I am not sure what you mean by the card's outband interface I2C or PLDM. Are you referring to a physical port? a software channel? or a serial number? In any case I have physical access to the board. What information did you want from the I2C/PLDM?

wchiah
Employee
228 Views

Hi Anup,

Hoping to hear back from you for the confirmation of the cause issue.
I might need some information such as  (board temperature, voltage, and current) from the I2C/PLDM
That will be helpful for us to confirm the issue as well.

For detail about the BMC, you may refer to N3000 BMC User Guide
https://www.intel.co.jp/content/dam/www/programmable/us/en/pdfs/literature/ug/ug-pac-bmc-n3000-n.pdf


Hope to hear back from you.
Regards,
WeiChuan_C_Intel

Anup_Agarwal
Beginner
221 Views

I might need more help with I2C/PLDM.

 

For PLDM, the link just says `sudo fpgainfo bmc`. This command simply returns "No FPGA Resources found". Is there any other way to access the PLDM interface?

 

For I2C, according to the link you sent, a command like this is to be used:

`sudo ipmitool i2c bus=0x20 0xBC 4 0x01 0x00`

I couldn't find the master I2C bus address for either of the servers.

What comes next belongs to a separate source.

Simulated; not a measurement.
{"material": "amorphous Pb₄₀Te₆₀ oxide", "family": "optical oxide films and glasses", "design": {"base": "Te", "second": "Pb", "second_percent": 40, "third": null, "third_percent": 0, "fourth": null, "fourth_percent": 0}, "nominal_atomic_percent": {"O": 61.54, "Pb": 15.38, "Te": 23.08}, "method": "One cell of this glass, which learned potentials quenched from the melt and DFT then relaxed. One cell's values scatter about the glass's. Springs kept the hot anions from pairing. So fast a quench leaves more disorder than a real glass has, and the composition may really crystallise or unmix. VASP then calculated the cells in r²SCAN+rVV10 at one k-point, without spin. A learned potential proposes how the ions follow a strain or a field, and directions in which it slides are pinned. That can leave one cell's modulus a fifth too high. The moduli are Voigt's averages, an upper bound. Neighbours are counted within 1.32 times the cation's usual distance to its three nearest anions, and their means are over the cations. The mean bond length averages each kind of bond's median. The formation energy is from the elements' crystals and molecules, with no correction. The electrons' responses are plain r²SCAN's. The spectrum is of independent electrons on a finer mesh, with the empty bands raised by HSE06's shift. Tauc's line is fitted where α is 30,000 to 200,000 per cm, and no gap is given where it ends well below the cells' lowest transitions. The index is at 633 nm, from ε∞ in a finite field, with that spectrum's dispersion.", "check_against_measurements": {"summary": "Against measurements on dense films and bulk glasses of oxides and oxynitrides, this method's mean error, and its root-mean-square error in a change, were: density 1% low and 5% (45 cases); Young's modulus 18% low and 21% (29 cases); index 1% high and 3% (34 cases); dielectric constant κ 3% low and 37% (76 cases); Tauc gap 13% low and 23% (31 cases, and 1 with no value). Over amorphous materials of all sorts, they were 1% high and 2% for 50 bond lengths, and 1% high and 13% for 53 coordination numbers. No formation energy or thermal conductivity was compared.", "properties": {"density": {"bar": "met", "least_change_taken_as_resolved": "12%"}, "Young's modulus": {"bar": "missed, with an error in a change of 21% (23% among films), against a bar of 11% and 64% for predicting no change", "least_change_taken_as_resolved": "26%"}, "refractive index": {"bar": "missed, with an error in a change of 4.1% among films, against a bar of 3.5% and 19% for predicting no change", "least_change_taken_as_resolved": "7%"}, "dielectric constant κ": {"bar": "missed, with an error in a change of 37% (45% among films), against a bar of 15% and 90% for predicting no change", "least_change_taken_as_resolved": "57%"}, "Tauc gap": {"bar": "missed, with an error in a change of 23%, against a bar of 9% and 39% for predicting no change", "least_change_taken_as_resolved": "26%"}, "mean bond length": {"bar": "missed, with an error in a change of 2.7% among films, against a bar of 2% and 22% for predicting no change", "least_change_taken_as_resolved": "4%"}, "mean coordination number": {"bar": "missed, with an error in a change of 13% (15% among films), against a bar of 10% and 69% for predicting no change", "least_change_taken_as_resolved": "17%"}}}, "atoms_in_the_cell": {"O": 61, "Pb": 15, "Te": 23}, "density_g_per_cm3": 6.61, "youngs_modulus_gpa": 31.795, "mean_coordination": 4.658, "mean_bond_length_angstrom": 2.24, "formation_energy_ev_per_atom": -1.196, "bulk_modulus_gpa": 22.959, "shear_modulus_gpa": 12.526, "failures": [], "structure_from_the_learned_potential": {"cubic_cell_side_angstrom": 11.988, "positions_angstrom": {"O": [[5.298, 4.434, 10.24], [2.677, 11.424, 2.012], [0.305, 8.122, 8.888], [6.849, 9.353, 8.21], [3.633, 4.599, 0.806], [6.767, 7.888, 0.93], [5.047, 8.498, 3.647], [0.034, 0.775, 3.635], [0.966, 0.575, 10.735], [10.045, 6.453, 8.042], [9.336, 4.097, 6.745], [11.402, 10.583, 8.601], [10.011, 0.836, 7.324], [1.012, 4.28, 0.159], [7.478, 9.803, 11.205], [7.896, 3.339, 10.907], [7.431, 6.241, 7.181], [5.287, 5.708, 5.528], [2.558, 9.543, 9.831], [9.206, 9.038, 5.247], [7.798, 4.284, 4.403], [3.525, 4.498, 7.626], [0.797, 7.232, 11.453], [11.91, 3.077, 9.687], [7.402, 9.872, 3.17], [0.093, 8.388, 2.005], [5.548, 1.827, 11.055], [6.231, 1.705, 4.49], [4.149, 2.633, 5.709], [2.72, 2.789, 9.964], [9.719, 1.988, 4.323], [0.843, 4.943, 6.677], [1.336, 5.92, 2.153], [0.173, 8.328, 4.941], [3.052, 9.92, 5.215], [6.906, 2.21, 1.929], [10.316, 8.517, 10.754], [10.238, 5.002, 10.504], [2.985, 0.211, 8.859], [2.128, 1.975, 1.025], [8.002, 7.218, 9.7], [8.104, 5.465, 1.259], [0.155, 11.125, 5.844], [6.3, 3.764, 7.423], [2.649, 4.74, 4.869], [6.891, 10.666, 5.746], [2.725, 7.307, 3.941], [11.654, 3.055, 2.43], [2.176, 7.304, 6.423], [2.304, 0.66, 5.14], [5.131, 10.717, 9.819], [8.826, 11.209, 9.354], [3.72, 1.859, 3.252], [5.309, 11.828, 3.008], [10.566, 4.651, 4.212], [10.864, 10.334, 3.353], [6.525, 0.424, 7.848], [10.361, 2.581, 0.084], [7.989, 7.204, 3.443], [6.953, 11.586, 1.096], [9.485, 11.399, 0.086]], "Pb": [[5.413, 9.759, 1.767], [11.908, 0.964, 0.942], [11.376, 5.815, 0.7], [8.974, 3.472, 2.138], [9.345, 8.857, 8.452], [0.108, 5.738, 8.825], [8.02, 2.193, 6.363], [3.002, 4.971, 10.611], [6.012, 8.405, 10.155], [9.113, 9.107, 0.71], [9.878, 11.43, 5.182], [4.941, 2.168, 8.792], [2.187, 7.874, 1.612], [5.402, 3.976, 4.005], [1.402, 9.691, 7.394]], "Te": [[9.967, 3.138, 10.345], [8.478, 5.654, 8.743], [10.893, 8.47, 3.532], [5.504, 5.462, 7.353], [2.043, 4.099, 1.753], [2.361, 3.643, 6.413], [6.158, 3.487, 11.667], [6.818, 6.468, 2.151], [7.365, 8.861, 4.766], [10.439, 0.15, 8.996], [3.374, 11.127, 10.376], [0.206, 8.865, 10.627], [4.346, 0.89, 4.866], [11.465, 2.681, 4.262], [9.123, 5.308, 5.311], [1.276, 6.351, 5.053], [7.097, 0.577, 2.872], [3.902, 8.257, 5.176], [3.642, 0.928, 1.514], [1.194, 11.332, 4.267], [5.839, 10.743, 7.404], [7.816, 11.694, 11.252], [1.324, 1.72, 9.303]]}}, "structure_relaxed_by_dft": {"cubic_cell_side_angstrom": 12.081, "positions_angstrom": {"O": [[5.385, 4.509, 10.283], [2.743, 11.477, 2.016], [0.195, 8.127, 8.954], [6.935, 9.501, 8.34], [3.705, 4.469, 0.706], [6.937, 7.998, 1.048], [5.081, 8.571, 3.696], [0.017, 0.799, 3.584], [0.884, 0.606, 10.77], [10.064, 6.448, 8.065], [9.326, 4.034, 6.714], [11.458, 10.673, 8.601], [9.897, 0.662, 7.266], [1.056, 4.258, 0.11], [7.587, 9.936, 11.357], [8.028, 3.53, 11.188], [7.411, 6.26, 7.337], [5.358, 5.666, 5.591], [2.552, 9.592, 9.659], [9.227, 9.205, 5.421], [7.84, 4.364, 4.317], [3.511, 4.415, 7.648], [0.827, 7.385, 11.573], [11.952, 3.08, 9.674], [7.456, 10.038, 3.328], [0.028, 8.134, 2.263], [5.677, 1.937, 11.14], [6.216, 1.766, 4.52], [4.115, 2.657, 5.683], [2.691, 2.792, 10.072], [9.769, 2.028, 4.216], [0.857, 4.961, 6.661], [1.532, 5.926, 2.034], [0.107, 8.367, 5.188], [3.032, 9.91, 5.256], [6.92, 2.281, 1.952], [10.436, 8.648, 10.876], [10.341, 5.032, 10.547], [2.997, 0.256, 8.971], [2.16, 1.922, 1.017], [8.107, 7.275, 9.817], [8.495, 5.749, 1.47], [0.107, 11.315, 5.81], [6.319, 3.732, 7.48], [2.653, 4.738, 4.897], [6.983, 10.85, 5.91], [2.777, 7.316, 3.995], [11.718, 3.115, 2.398], [2.248, 7.255, 6.474], [2.302, 0.683, 5.116], [5.112, 10.793, 9.911], [8.96, 11.301, 9.517], [3.739, 1.847, 3.215], [5.37, 11.975, 3.022], [10.611, 4.666, 4.229], [10.985, 10.274, 3.386], [6.584, 0.466, 8.032], [10.464, 2.59, 0.021], [8.032, 7.392, 3.646], [7.064, 11.725, 1.141], [9.606, 11.513, 0.155]], "Pb": [[5.54, 9.852, 1.845], [11.991, 1.008, 0.894], [11.558, 5.899, 0.743], [9.06, 3.526, 2.031], [9.441, 8.946, 8.518], [0.052, 5.746, 8.854], [7.952, 2.142, 6.416], [3.002, 4.972, 10.651], [6.141, 8.535, 10.281], [9.279, 9.201, 0.765], [9.917, 11.575, 5.067], [4.943, 2.171, 8.912], [2.171, 8.013, 1.748], [5.438, 4.02, 3.977], [1.239, 9.611, 7.224]], "Te": [[10.05, 3.179, 10.401], [8.518, 5.715, 8.852], [10.943, 8.448, 3.765], [5.524, 5.425, 7.415], [2.108, 4.089, 1.673], [2.367, 3.593, 6.413], [6.216, 3.61, 11.75], [7.044, 6.58, 2.265], [7.402, 9.037, 4.917], [10.5, 0.151, 8.943], [3.318, 11.119, 10.383], [0.224, 8.938, 10.647], [4.353, 0.924, 4.837], [11.5, 2.728, 4.218], [9.156, 5.28, 5.328], [1.34, 6.311, 5.125], [7.137, 0.66, 2.881], [3.944, 8.287, 5.206], [3.672, 0.89, 1.485], [1.164, 11.491, 4.257], [5.913, 10.886, 7.54], [7.958, 11.804, 11.402], [1.32, 1.731, 9.359]]}}, "run_times": ["melt and quench on the learned potential PET-MAD-S 1.6, 6 runs (99 to 101 atoms): 6,048 to 7,297 s each on 4 vCPUs (AMD EPYC).", "r²SCAN+rVV10 relaxation in VASP, 6 runs (99 to 101 atoms): 683 to 2,410 s each on 16 vCPUs (AMD EPYC, Intel Xeon).", "r²SCAN response to a field in VASP, 3 runs (99 to 101 atoms): 1,692 to 11,611 s each on 16 vCPUs (AMD EPYC, Intel Xeon).", "r²SCAN response to a field in VASP (again, by damped steps, as the Born charges had missed their sum rule), with no result, 2 runs: 4,659 to 8,029 s each on 16 vCPUs (AMD EPYC).", "r²SCAN+rVV10 force constants in VASP, 3 runs (99 to 101 atoms): 584 to 705 s each on 16 vCPUs (AMD EPYC, Intel Xeon).", "r²SCAN+rVV10 elastic constants in VASP, 6 runs (99 to 101 atoms): 985 to 1,909 s each on 16 vCPUs (AMD EPYC, Intel Xeon).", "HSE06 levels in VASP, 4 runs (99 to 101 atoms): 226 to 364 s each on 16 vCPUs (AMD EPYC).", "r²SCAN optical spectrum in VASP, 4 runs (99 to 101 atoms): 772 to 1,154 s each on 16 vCPUs (AMD EPYC, Intel Xeon).", "r²SCAN response to a field in VASP (again, by damped steps, as the Born charges had missed their sum rule) (99 atoms): 1,679 s on 16 vCPUs (Intel Xeon).", "r²SCAN response to a field in VASP, with no result: 13,695 s on 16 vCPUs (AMD EPYC)."]}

Just assuming bus=0x20, I get:

On the Supermicro server I get this response:

I2C Master Write-Read command failed: NAK on Write
Unable to perform I2C Master Write-Read

On the dell server I get this response irrespective of the register offset:

ff ff ff ff
11111111 11111111 11111111 11111111

 

If this helps: the Supermicro server (with an X11 Motherboard) according to this link supports 14x I2c/SMBUS devices (https://supermicro.com.tr/www.supermicro.com/en/solutions/management-software/bmc-resources.html)

wchiah
Employee
209 Views

Hi Anup,

Thanks for your fast response. 
Meanwhile, I might need your help if possible.

  • put the extra N3000 card to either Dell or Supermicro server
    ***Dell server will do
  • and investigate the extra card can perform "fpgainfo" command or not

Apologize if there is so much debug command I have been asking you to run.
The error can be due to a myriad of reasons and might be difficult to pinpoint exactly.
Hence. it is really important for us to narrow down it.

Hope to hear back from you soon.
Regards,

WeiChuan_C_Intel

Anup_Agarwal
Beginner
204 Views

For reference, the extra N3000-N card on an identical Dell PowerEdge R720 (same OS/kernel image) works fine.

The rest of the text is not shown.